The Public Suffix List changes often. I have once worked with a team who built a major feature on top of PSL, but the person who built it did not at all consider how it might handle changes to it. Basically, the feature analyzed domains and uses PSL data to extract the "important part" of the domain, and then stored that in the database as part of a primary key in a table. But when the PSL changes, the database needed to be taken offline for certain tables to be completely rebuilt. And code querying the database had to be updated in lockstep with the database changes. This design made zero-downtime deployments difficult. It then took quite a while for the team to evolve the schema such that the database contents would not depend on the PSL.

This is just one cautionary tale I have personally experienced.

whalesalad 3 days ago | parent [-]

It's also full of non-icann extensions. So a naive implementation will identify "github.io" as a TLD. There are lots of nuances to working with this list. Our team has a pretty robust internal (Python) library now that we hope to open source soon.

kccqzy 3 days ago | parent [-]

The whole point of PSL is to identify "github.io" as a TLD. Anyone can create a subdomain of it. Just like anyone can create a new subdomain of "com" (a real TLD).
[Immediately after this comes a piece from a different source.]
Computed values

With harmonic transition-state theory on rev-vdW-DF2, we obtain for HCOOH* + F* → HCOO* + HF* on Mo(110) (7.1 F/nm² precoverage) (surface cell area 1.12 nm²) (remark: this method missed its lab check on clean surfaces' barriers; the layer rearranges into a higher form than its reference, and a lower one may exist; an adsorbed state may be short-lived) a log10 of the backward rate constant in site⁻¹ s⁻¹ at 300 °C and unit coverages of 12.4. With HISS, we obtain for Cl on O's site in amorphous In-Ga oxide (In:Ga = 1:2) (mean over sites, Fermi level at the conduction band minimum, against ½Cl2 and ½O2) (remark: a learned potential made the glass; not checked against measurements; some of its traps are shallow in r2SCAN, and may ionise in a larger cell) an energy required to form the defect in charge state -1 of 3.12 eV.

type0 3 days ago | parent [-]

The difference is you don't register a domain under github.io, you merely loan it. Some countries, like Poland, have a bunch that are real domain suffixes

https://www.dns.pl/en/list_of_functional_domain_names

degamad 3 days ago | parent [-]

Loaning or renting (registering) amount to the same thing for the purposes of the the public suffix list: because the *public* can create entries under github.io, you cannot assume that alice.github.io and eve.github.io are controlled by the same entity, so you should not share alice.github.io's data (e.g. cookies) with eve.github.io.

whalesalad 2 days ago | parent [-]

There is no formal ICANN TLD list. The PSL is your best shot. So it is actually wrong to assume that your situation is the sole purpose.

For instance, https://data.iana.org/TLD/tlds-alpha-by-domain.txt

Where is .co.uk ? That is - for all intents and purposes - considered a TLD.

So PSL is currently doing double-duty and the distinction is very important.